After five, or possibly twenty-five, minutes, the emotional storm eventually blew over. I made peace with the temporarily-messy house and my partner’s absence. Rather than begrudging my baby’s need to nurse at inopportune times, I welcomed the excuse to momentarily climb out of the piles of work papers, with their foreign terms and befuddling concepts. Early into the morning hours, as I finished writing the legal memo that had drained the charge out of almost every last brain cell in my head,  I held my baby close to my chest.  He had already finished nursing for what could have been the hundredth time that night, and I cuddled him a little longer than he needed. “Why am I doing this to myself?” I asked him. He didn’t hear me. Or if he did, he didn’t answer.  The question haunted me for months after that night. For a while, I didn’t even know what “this” I was talking about. Maybe it was motherhood. Or work. Or the prospect of not having both.  Yes, that was it. I was torturing myself over a fear of failing at either or both of these important parts of my self-identity. Eventually, I recognized that I feared failing at all the other parts of my life, too: my roles as friend, partner, daughter, sister, confidante, alumna, mentor, mentee…I mean, the list of opportunities to fall short of expectations was endless. Still, the harder part of the question was  “why?”  It turns out the why is really a two-pronged question. First, why did I fear failing? More importantly, what is failure, anyway?  To understand my fear of failure, or even my definition of failure, I felt that I needed to understand success.
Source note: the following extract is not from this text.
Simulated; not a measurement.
{"formula": "SrPbO3", "space_group": "Pnma", "property": "an insulator's optical gap, which is its quasiparticle gap less the exciton's binding", "method": {"name": "G₀W₀ with the Wannier–Mott model, starting from the crystal as relaxed in r²SCAN", "program": "dft", "as_run": ["Optical gap by G₀W₀, with the Wannier–Mott model in place of the Bethe–Salpeter equation, in the DFT code, from r²SCAN's states on its structure from r²SCAN. Spin–orbit coupling, phonons and the ions' screening are left out."], "by_quantity": ["optical gap: G₀W₀ and the Wannier–Mott model, for the lowest exciton, which may be dark or indirect; with the binding by the Wannier–Mott model"], "in_general": "The lowest singlet exciton's binding energy is taken off G₀W₀'s gap from r²SCAN, which copper can make 1 eV too low. Spin–orbit coupling, phonons and the ions' screening are left out. The result missed 45 measured optical gaps above 3 eV by 0.4 eV on average, against HSE06's 0.8. It was 0.3 eV too high in d⁰ and f⁰ oxides under 5 eV, probably partly because our basis is incomplete, and averaged 0.3 too low above 5 eV. The DFT code calculates the quasiparticle levels and solves the equation. Our own scripts extrapolate both in k-points and basis, subtract the binding from the gap, and use the Wannier–Mott formula for an exciton that is too wide.", "caveats": ["No parameter was fitted to measurement, but r²SCAN is G₀W₀'s usual start here because it came nearest to measured gaps in tests, which may have included this crystal."]}, "notes": ["Optical gap by G₀W₀, with the Wannier–Mott model in place of the Bethe–Salpeter equation, in the DFT code, from r²SCAN's states on its structure from r²SCAN. Spin–orbit coupling, phonons and the ions' screening are left out."], "caution": "Some of these results are doubtful; see the notes after them.", "structure": {"cell": {"a": 6.013, "b": 8.355, "c": 5.876}, "sites": [["Sr", "4c", 0.0491, 0.25, 0.4875], ["Pb", "4a", 0, 0, 0], ["O", "4c", 0.4639, 0.25, 0.597], ["O", "8d", 0.2045, 0.5511, 0.7016]], "relaxed_in": "r²SCAN", "starting_structure": "a measured one from the Crystallography Open Database"}, "values": {"optical_gap_by_G₀W₀_and_the_Wannier–Mott_model_in_eV": "1.42 (with the binding by the Wannier–Mott model)", "energy_of_the_lowest_direct_exciton_by_G₀W₀_and_the_Wannier–Mott_model_in_eV": 1.42, "excess_of_the_least_direct_gap_over_the_band_gap_by_G₀W₀_before_the_exciton_in_eV": 0, "binding_energy_of_the_exciton_that_the_optical_gap_counts_in_eV": "0.15 (by the Wannier–Mott model)", "band_gap_by_G₀W₀_before_the_exciton_in_eV": 1.57, "is_found_to_have_a_dark_or_weak_lowest_exciton_with_no_bright_line_within_0.4_eV_(counted_as_no_if_its_brightness_isn't_calculated)": false}, "notes_on_the_results": {"notes": ["Band gap by G₀W₀: 1.57 eV, direct, at Γ. Other k-points, in another valley or along a flat band, lie so near an edge in energy that whether the gap is direct is too close to tell. Taken at face value, the valence band is 0.02 eV lower at a point near k = (0, 0.33, 0) than at Γ. Here k is in the reciprocal axes of the conventional cell.", "The exciton is too wide for the equation's k-meshes, so its binding there isn't settled. The Wannier–Mott model stands in, with r²SCAN's masses and an electronic permittivity of 5.72 by perturbation theory. It gives a binding energy of 0.15 eV. The exciton's brightness isn't calculated.", "Optical gap: 1.42 eV, with a numerical error of about 0.09 eV.", "Spin–orbit coupling changes r²SCAN's gap by under 0.02 eV, which isn't included."], "on_the_method": {"caveats": ["The exciton is too wide for the equation's k-meshes, so its binding there isn't settled. The Wannier–Mott model stands in, with r²SCAN's masses and an electronic permittivity of 5.72 by perturbation theory. It gives a binding energy of 0.15 eV."], "uncertainty_of_the_calculation": {"optical gap": "0.09 eV"}}}, "run_times": {"this_calculation": ["G₀W₀@r²SCAN quasiparticle energies with their ground state, 2 runs (20 atoms): 26 s (3×3×3 k-mesh, 754 bands, 100 eV screening cutoff) and 1.9 min (2 k-points, 2,910 bands, 260 eV screening cutoff) on 16 vCPUs.", "G₀W₀@r²SCAN quasiparticle energies with their ground state (20 atoms, 54 k-points, 754 bands, 100 eV screening cutoff): 39 s on 60 vCPUs (AMD EPYC).", "G₀W₀@r²SCAN quasiparticle energies with their ground state, 3 runs (20 atoms, 2 k-points): from 13 s (754 bands, 100 eV screening cutoff) to 50 s (1,521 bands, 165 eV screening cutoff) on 4 vCPUs (Intel Xeon), summing to 89 s.", "r²SCAN single point with band energies (20 atoms, 36 k-points, bands at 14 k-points): 15 s on 4 vCPUs (Intel Xeon).", "r²SCAN single point with band energies, 2 runs (20 atoms, 144 k-points): 9 s (bands at 12 k-points) and 24 s (bands at 53 k-points) on 16 vCPUs.", "r²SCAN DFPT permittivity and Born charges with their ground state (20 atoms, 150 k-points, 600-point k-mesh for the field's response in a reduced basis): 8.6 min on 16 vCPUs (Intel Xeon).", "BSE@r²SCAN singlet and triplet excitons with their ground state and RPA screening, 4 runs (20 atoms, 20 valence and 2 conduction bands, 237 empty bands in the screening, 50 eV screening cutoff): from 42 s (24 k-points) to 8.9 min (108 k-points) on 16 vCPUs (Intel Xeon), summing to 13 min.", "r²SCAN+SOC single point with band energies (20 atoms, 36 k-points, with a search for the band edges over many further k-points): 23 s on 16 vCPUs (AMD EPYC).", "Together these used 7.3 vCPU-hours."]}}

How should I define success?
Trying to unravel the answers to this inquiry has been a difficult process, and I have been working my way through it for some time. I wish I could reveal right now that I have sorted it out. Unfortunately, it's all still a work in progress. Nevertheless, it has been an interesting experience for me, shaded by public dialogues on having it all, leaning in, kicking back, and a dozen other, similar musings and pontifications. Maybe the last thing the world needs is another blog examining the great working mom debate. Luckily for all of us, this blog is not one of those.  No, this is a blog about my personal quest for success -- wherever it may lead.
 Ultimately, I decided to share the journey for two reasons. For starters, I decided to write my way through these internal struggles. Writing is a salve for me. It is more than cathartic. It is resuscitative. Relatedly, letting others read my writing is and always has been a challenge for me. By going public with some of my most vulnerable thoughts, I feel empowered. It's a way of conquering the insecurity and self-doubt that lurk over my shoulder. That's got to take me one step closer to success, right?